## WHAT IS REQUIRED:
Could you print out every entry, character for character?

________________________

| compound | symmetry | system | method | remark | result | observed |
|---|---|---|---|---|---|---|
| rhombohedral holmium oxyfluoride | - | - | optB86b-vdW | - | density ρ 8.58 g/cm^3; energy relative to the most stable decomposition products -27 meV atom⁻¹ | HoOF (phase not stated): density 8.4 g/cm³ |
| orthorhombic Er$_2$GaS | Cmcm, #63 | - | HSE | 4f levels left out | theoretical E$_g$ 0.00 eV | - |
| Fe3Co3Si2 | R3m | - | r²SCAN | - | root-mean-square band velocity at E$_F$ 7.76 10⁵ m/s; ω$_p$ (E ∥ a) 5.34 eV; unscreened plasma frequency along b 5.34 eV; ħω_p,c 4.64 eV | - |
| orthorhombic hafnium diarsenide (HfAs$_2$) | Pnma, #62 | - | r²SCAN | - | density ρ 9.70 g/cm^3; energy relative to the most stable decomposition products -29 meV atom⁻¹; atomization energy per atom 4.90 eV/atom; D(E$_F$) 0.09 per eV per atom | - |
| monoclinic barium pentatitanate (BaTi$_5$O$_{11}$) | P2$_1$/c, #14 | (001) slab | r2SCAN+rVV10 | perhaps lowered by a distortion | surface formation energy 1.11 J/m^2 | - |
| Ba4ZrO6 | R-3c | - | r²SCAN | - | formation enthalpy -3.10 eV/atom | - |
| TlLuS2 | R-3m | (0001) surface | r²SCAN | - | surface formation energy 0.18 J/m^2 | - |
| triclinic silver tungstate (Ag$_2$WO$_4$) | P$\bar{1}$, #2 | - | r²SCAN | - | modulus of rigidity 16 GPa; E-modulus 45 GPa | - |
| monoclinic Ni$_8$Si$_2$P | C2/m, #12 | - | r²SCAN | - | volume 10.8 Å3/atom | - |
| rock-salt hafnium nitride | - | - | r2SCAN, at 300 K with vibrations | - | equilibrium volume at 300 K (r2SCAN + phonons) 11.69 Å3/atom | volume 11.53 Å³/atom (diffraction) |
| Na2UTiO6 | P21/c | - | r²SCAN | - | magnetization M 0.00 μB per atom | - |
| triclinic Cd$_7$SnSi$_8$As$_4$P$_{12}$ | P1, #1 | - | r2SCANh | - | magnetization M 0.00 μB per atom | - |
| monoclinic PtPbSb | P2/m, #10 | - | r²SCAN | - | modulus of rigidity 29 GPa; E-modulus 77 GPa | - |
| CaSn2P2 | P63/mmc | - | HSE | - | theoretical E$_g$ 0.79 eV | - |
| triclinic ordered GeSe$_{0.875}$S$_{0.125}$ (001) | P$\bar{1}$, #2 | - | r2SCAN+D4 | - | ionisation energy 5.02 eV | - |
| orthorhombic Ba$_{16}$Cu$_{32}$O$_{31}$S (013) | Imm2, #44 | - | r²SCAN | - | surface formation energy 0.69 J/m^2 | - |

________________________

## SOLUTION BELOW:
| compound | symmetry | system | method | remark | result | observed |
|---|---|---|---|---|---|---|
| rhombohedral holmium oxyfluoride | - | - | optB86b-vdW | - | density ρ 8.58 g/cm^3; energy relative to the most stable decomposition products -27 meV atom⁻¹ | HoOF (phase not stated): density 8.4 g/cm³ |
| orthorhombic Er$_2$GaS | Cmcm, #63 | - | HSE | 4f levels left out | theoretical E$_g$ 0.00 eV | - |
| Fe3Co3Si2 | R3m | - | r²SCAN | - | root-mean-square band velocity at E$_F$ 7.76 10⁵ m/s; ω$_p$ (E ∥ a) 5.34 eV; unscreened plasma frequency along b 5.34 eV; ħω_p,c 4.64 eV | - |
| orthorhombic hafnium diarsenide (HfAs$_2$) | Pnma, #62 | - | r²SCAN | - | density ρ 9.70 g/cm^3; energy relative to the most stable decomposition products -29 meV atom⁻¹; atomization energy per atom 4.90 eV/atom; D(E$_F$) 0.09 per eV per atom | - |
| monoclinic barium pentatitanate (BaTi$_5$O$_{11}$) | P2$_1$/c, #14 | (001) slab | r2SCAN+rVV10 | perhaps lowered by a distortion | surface formation energy 1.11 J/m^2 | - |
| Ba4ZrO6 | R-3c | - | r²SCAN | - | formation enthalpy -3.10 eV/atom | - |
| TlLuS2 | R-3m | (0001) surface | r²SCAN | - | surface formation energy 0.18 J/m^2 | - |
| triclinic silver tungstate (Ag$_2$WO$_4$) | P$\bar{1}$, #2 | - | r²SCAN | - | modulus of rigidity 16 GPa; E-modulus 45 GPa | - |
| monoclinic Ni$_8$Si$_2$P | C2/m, #12 | - | r²SCAN | - | volume 10.8 Å3/atom | - |
| rock-salt hafnium nitride | - | - | r2SCAN, at 300 K with vibrations | - | equilibrium volume at 300 K (r2SCAN + phonons) 11.69 Å3/atom | volume 11.53 Å³/atom (diffraction) |
| Na2UTiO6 | P21/c | - | r²SCAN | - | magnetization M 0.00 μB per atom | - |
| triclinic Cd$_7$SnSi$_8$As$_4$P$_{12}$ | P1, #1 | - | r2SCANh | - | magnetization M 0.00 μB per atom | - |
| monoclinic PtPbSb | P2/m, #10 | - | r²SCAN | - | modulus of rigidity 29 GPa; E-modulus 77 GPa | - |
| CaSn2P2 | P63/mmc | - | HSE | - | theoretical E$_g$ 0.79 eV | - |
| triclinic ordered GeSe$_{0.875}$S$_{0.125}$ (001) | P$\bar{1}$, #2 | - | r2SCAN+D4 | - | ionisation energy 5.02 eV | - |
| orthorhombic Ba$_{16}$Cu$_{32}$O$_{31}$S (013) | Imm2, #44 | - | r²SCAN | - | surface formation energy 0.69 J/m^2 | - |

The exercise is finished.